The legacy and traditions remembered on 25 April earned their place in history on that fateful morning, eight months into WWI, when our allied forces (now better known as ANZACs) left on a mission to capture Constantinople (now Istanbul), aiming to take Turkey out of the war. 

When they arrived at Gallipoli, and the small cove that would come to be known as ANZAC Cove, they were ambushed by a large and well-armed Turkish force. Their gallant efforts and sacrifice are often reflected upon as one of the key moments that shaped our nation’s identity. It showed the world how strong we were and our resilience in the face of a crisis. 

Troops arriving at Gallipoli

After WWI, the spirit of the ANZACs lived on and the gazetted day of commemoration (officially enacted from 1916) grew to encompass the soldiers, pilots, servicemen and women that fought in WWI, Vietnam, Korea, Malaya, the Middle East and continue playing a part in modern-day peacekeeping missions across the globe. 

While the landing at Gallipoli set Australia (and New Zealand) on an unplanned trajectory, claiming the lives of 754 Australians, 147 New Zealanders and injuring over 2,000 soldiers, it equally shaped our nation, giving us an identity as courageous protectors. It defined our innate values of mateship, sacrifice and endurance.  


Former Australian War Memorial Director Dr Brendan Nelson says, despite its origins, ANZAC Day isn’t about war.

“It’s in a context of war, but in the end, it’s about love and friendship.
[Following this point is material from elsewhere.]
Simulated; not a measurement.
{"formula": "Ba3Ca2Si2N6", "space_group": "C2/c", "property": "point defect", "of": {"defect": "N on Si's site"}, "method": {"name": "HSE06 supercell at one k-point, with the atoms held where r²SCAN left them after a search in PBEsol, and corrected for its size", "program": "VASP 6.6.1, with our DFT code for the band gap and the permittivities, and pydefect 0.10.1 for the correction"}, "notes": ["Charges from +1 to −3 were calculated, in a supercell of 78 atoms whose images lie 10.1 Å apart. There, at one mean-value k-point, away from Γ, VASP relaxed 21 defect structures with PBEsol, and then, with r²SCAN, the best at each charge that the defect held. A relaxation stops, often at its first step in the second functional, once it is predicted to gain under 4 meV more in the first or 8 meV in the second, and that gain is counted. One that runs out of steps may have up to 50 meV left. The size correction (after Kumagai and Oba) uses a static permittivity of 16.4 to 19.9 by axis.", "VASP then ran HSE06 on six of the defect's structures and on the perfect cell, with the atoms held. Those are the states that were stable in r²SCAN or might become so, and the hybrid hasn't tested any other charge. The valence-band top is the perfect cell's highest level, moved by r²SCAN's step from its k-point to the true top, and the gap of 2.6 eV is HSE06's by our DFT code.", "Only the nearest neighbours are listed, so longer bonds may be left out.", "The remaining notes are on the crystal's structure and ground state.", "The gap in r²SCAN is typically 20 to 30% too narrow, by our tests."], "caution": "Some of these results are doubtful; see the notes after them.", "structure": {"cell": {"a": 10.06, "b": 6.833, "c": 13.288, "beta": 101.51}, "sites": [["Ba", "4e", 0, 0.0964, 0.25], ["Ba", "8f", 0.0599, 0.2373, 0.9923], ["Ca", "8f", 0.152, 0.4406, 0.7174], ["Si", "8f", 0.221, 0.3511, 0.4205], ["N", "8f", 0.0637, 0.4535, 0.3707], ["N", "8f", 0.1671, 0.1036, 0.6613], ["N", "8f", 0.2126, 0.0908, 0.4461]], "relaxed_in": "r²SCAN", "starting_structure": "a calculated one from the Materials Project"}, "values": {"host_band_gap_eV": 2.63, "stable_charges": [1, -1, -2], "transition_levels": [{"charges": "+1/-1", "above_valence_band_eV": 1.53, "below_conduction_band_eV": 1.1}, {"charges": "-1/-2", "above_valence_band_eV": 2.57, "below_conduction_band_eV": 0.06}]}, "ground_state": {"method": "r²SCAN", "program": "our DFT code", "energy_above_hull_meV_per_atom": 0, "magnetic_order": "none"}, "notes_on_the_results": {"notes": ["As the Fermi level rises through the gap, the defect's charge goes from +1 to −1, then −2. (+1/−1) lies 1.53 eV above the valence-band top and 1.10 eV below the conduction-band bottom. It takes more than one electron at once (negative U), and there the charge 0 lies 0.37 eV higher. (−1/−2) lies 2.57 eV above the valence-band top and 0.06 eV below the conduction-band bottom.", "Counting from the valence-band top, the study from r²SCAN's energies, in the same gap, has (+1/−1) at 1.46 eV; (−1/−2) at 2.54 eV.", "At a charge of +1, it has 3 N at 1.34 to 1.38 Å, where Si had 4 N at 1.74 to 1.82 Å (of which 1 N is now 2.88 Å away), and lies 0.5 Å off the site. At a charge of −1, it has 2 N at 1.32 Å, where Si had 4 N at 1.74 to 1.82 Å (of which 2 N are now 2.80 to 3.27 Å away), and lies 1.1 Å off the site. At a charge of −2, with one unpaired electron and 44% of the atoms' spin on one N, it has 2 N at 1.38 Å, where Si had 4 N at 1.74 to 1.82 Å (of which 2 N are now 2.91 to 3.38 Å away), and lies 1.2 Å off the site.", "At a charge of −1, HSE06 leaves a force of 0.9 eV/Å, net of any in the perfect cell, on an atom, so that state might gain up to some tenths of an eV by relaxing.", "That near the conduction-band bottom, and at so high a charge, (−1/−2) may not lie in the gap at all, given the error of the correction for the cell's size.", "HSE06 often makes so wide a gap too narrow, by a few tenths of an eV or, in the widest, by over 2 eV, so levels may lie further from one edge or both than is given, and one just inside the true gap may be missed."], "on_the_method": {"known_error": "This sort of defect wasn't checked systematically, but donors' levels deeper than 0.1 eV were 0.3 eV from measured ones on average, and anion vacancies' 0.5 eV."}}, "run_times": {"this_property": ["Our DFT code, r²SCAN single point (26 atoms, 24 k-points): 15 s on 4 vCPUs (AMD EPYC).", "Our DFT code, HSE06 single point with band energies (26 atoms, 30 k-points, bands at 2 k-points): 3.7 min on 16 vCPUs (AMD EPYC).", "Our DFT code, r²SCAN single point with band energies (26 atoms, 42 k-points, bands at 4 k-points): 9 s on 16 vCPUs (AMD EPYC).", "Our DFT code, r²SCAN DFPT Γ-point phonons, permittivity and Born charges with their ground state (26 atoms, 36 k-points, further k-points of its own for the field's response): 2.3 min on 16 vCPUs (AMD EPYC).", "pydefect, finite-size charge corrections, 30 runs: 2 to 4 s each on 4 vCPUs, summing to 74 s.", "Its runs, timed or not, include those on the perfect crystal, and the semilocal search for the defect's structures."]}}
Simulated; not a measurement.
{"formula": "BaAgP3O9", "space_group": "P2_12_12_1", "property": "vacancy", "of": {"defect": "P vacancy", "site": ["P", "4a", 0.1055, 0.6537, 0.6432], "charge": 0}, "method": {"name": "r²SCAN supercell, relaxed in a fixed cell", "program": "dft", "known_error": "In 25 pure metals the vacancy's energy was 0.3 eV from the measured one on average and up to 1.1 eV off, and five vacancies other than O's in compounds with a gap were 0.2 to 1.1 eV too low; no alloy or metallic compound was checked, and of magnetic compounds only two oxides, whose O vacancies were 0.3 and 0.9 eV too high."}, "notes": ["It is in a supercell of 112 atoms that repeats every 11.8 Å.", "In the compound the chemical potential of P is at most its element's, and wherever it is lower, the vacancy costs less by as much.", "Only the neutral defect was calculated, though in a crystal with a gap a charged one may cost less.", "An element's sites are numbered in the order in which the structure lists them.", "The remaining notes are on the crystal's structure and ground state.", "r²SCAN puts Cu's and Ag's filled d levels too high, so such a compound's gap is typically 0.8 to 1.5 eV too narrow, and can close."], "caution": "Some of these results are doubtful; see the notes after them.", "structure": {"cell": {"a": 5.91, "b": 11.113, "c": 12.358}, "sites": [["Ag", "4a", 0.1029, 0.0166, 0.3665], ["Ba", "4a", 0.0958, 0.3904, 0.4187], ["P", "4a", 0.0896, 0.2956, 0.6854], ["P", "4a", 0.1055, 0.6537, 0.6432], ["P", "4a", 0.1113, 0.9138, 0.6317], ["O", "4a", -0.0075, 0.0627, 0.9308], ["O", "4a", 0.0139, 1.001, 0.5526], ["O", "4a", 0.0837, 0.1797, 0.763], ["O", "4a", 0.0766, 0.4021, 0.7732], ["O", "4a", 0.1062, 0.7815, 0.5806], ["O", "4a", 0.1154, 0.7979, 0.886], ["O", "4a", 0.1633, 0.0587, 0.1796], ["O", "4a", 0.1733, 0.3673, 0.1978], ["O", "4a", 0.1886, 0.6994, 0.1287]], "relaxed_in": "r²SCAN", "starting_structure": "a measured one from the Crystallography Open Database"}, "values": {"formation_energy_with_its_atom_put_in_its_element_eV": 9.52, "the_same_with_no_atom_moved_eV": 15.04, "element_as": "black P (space group Cmce; measured enthalpies usually start from red P or else from white P, which lies higher)", "change_of_net_moment_muB": 1.0}, "ground_state": {"method": "r²SCAN", "program": "dft", "energy_above_hull_meV_per_atom": 0, "magnetic_order": "none"}, "notes_on_the_results": {"notes": ["Those differ slightly, which adds to the error of any difference between the runs, and can by itself fail a check.", "Of the sites that DFT relaxed, the cheapest is P2.", "Relaxing moves the nearest atoms: 4 O by between 0.25 Å inwards and 0.43 Å outwards. That counts only the distance from the site, and the whole move is up to 0.86 Å. The distances that shorten by 0.4 Å or more, to under 3.6 Å, are 1 O–O from 2.59 to 1.22 Å, 1 Ag–O from 2.66 to 2.25 Å, 1 Ag–O from 3.13 to 2.34 Å, 2 Ba–O from 3.70 to 3.18 Å, 1 Ag–P from 4.51 to 3.52 Å, 2 Ag–O from 3.72 to 3.11 Å and 7 more, which may include new bonds. One further Ag atom moves by 1.2 Å.", "Some of its spins oppose each other, with up to 0.5 μB on one atom. The crystal's gap in r²SCAN is 3.73 eV, and the vacancy leaves 2.0 empty states in it, about 1.2 eV above the valence band, and 1.0 empty states about 0.2 eV above the valence band.", "A learned potential (PET-OMat) gave DFT its first guesses. It also pushed the atoms around this vacancy to look for other minima, and the lowest that it reached in that way led DFT to the same energy as another starting structure. From the undistorted crystal, DFT reached the same energy. 30 further starting structures for DFT had a new bond or two between the vacancy's anions, or one anion moved into the empty site. Those gave no clearly lower form. Also relaxed: P2 from a starting structure with bonded anions, 0.52 eV higher (its largest move is O's 1.66 Å and its shortest new contact is O–O at 1.23 Å); P3 from a starting structure with bonded anions, 0.57 eV higher (its largest move is O's 1.18 Å and its shortest new contact is O–O at 1.23 Å); P1 from a starting structure with bonded anions, 0.61 eV higher (its largest move is O's 1.84 Å and its shortest new contact is O–O at 1.22 Å); P3 from a starting structure with an anion in the empty site, 0.74 eV higher; P3 from its first guess, 0.75 eV higher; P1 from its first guess, 0.84 eV higher; P1 from a starting structure with bonded anions, 1.91 eV higher; P3 from a starting structure with bonded anions, 2.10 eV higher; P1 from a starting structure with an anion in the empty site, 2.14 eV higher; P2 from a starting structure with bonded anions, 2.42 eV higher; P3 from a starting structure with an anion in the empty site, 2.47 eV higher; P2 from a starting structure with bonded anions, 2.51 eV higher; and 9 more."]}, "run_times": {"this_property": ["The learned potential PET-OMat, relaxations of a supercell with a vacancy (111 atoms, 3 defect positions): 8.1 min on 16 vCPUs (AMD EPYC).", "r²SCAN relaxation in a fixed cell, 80 runs (6 k-points): from 64 s (112 atoms, 9 steps) to 10 min (111 atoms, spin-polarised, 31 steps) on 16 vCPUs, summing to 3.5 h.", "r²SCAN single point, 84 runs: from 33 s (56 atoms, 54 k-points) to 4.3 min (111 atoms, 3×3×3 k-mesh, spin-polarised) on 16 vCPUs, summing to 1.7 h.", "r²SCAN single point (56 atoms, 12 k-points): 37 s on 4 vCPUs (Intel Xeon).", "r²SCAN single point (111 atoms, 6 k-points, spin-polarised): 4.8 min on 16 vCPUs (AMD EPYC).", "Together these used 87 vCPU-hours.", "Its runs, timed or not, include those on the perfect crystal, but not any shared ones behind its element's energy."]}}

We emerged victorious, deeply divided and inconsolably mourning 62,000 dead; we emerged from that war with a greater understanding of what it meant to be an Australian and a greater belief in ourselves.” 

The values the troops took with them to ANZAC Cove, that our Defence forces past and present have stood for and that our everyday Australians live by now can be seen in 2021, just as they were in 1915. 

Our preparedness to roll up our sleeves and lend a hand, to be there for our neighbours and to give back to our communities keep the ANZAC spirit alive. As our country continues to recover from natural disasters, global challenges, and economic hardships, we feel the legacy of those who fought and made the ultimate sacrifice to give us the life we all live today. 

The meaning of the day is as individual as the lines on our fingerprints. The emotions and connection to the day and its memories are complex. And just as the way we commemorate ANZAC Day is reshaped due to global events outside our control, perhaps so too will be our personal meaning of what we mark on 25 April. 


Today, 25 April is recognised as a day of national remembrance, with Dawn Services held across the country before marches in our capital cities and regional centres give former and current servicemen and women the opportunity to commemorate the day. 

For many, its a moment to reflect on the different meanings and outcomes of war, and what it means to be Australian. We honour the values of sacrifice, courage and an attitude of ‘getting the job done’, and pay our respects to those who gave their lives for our country.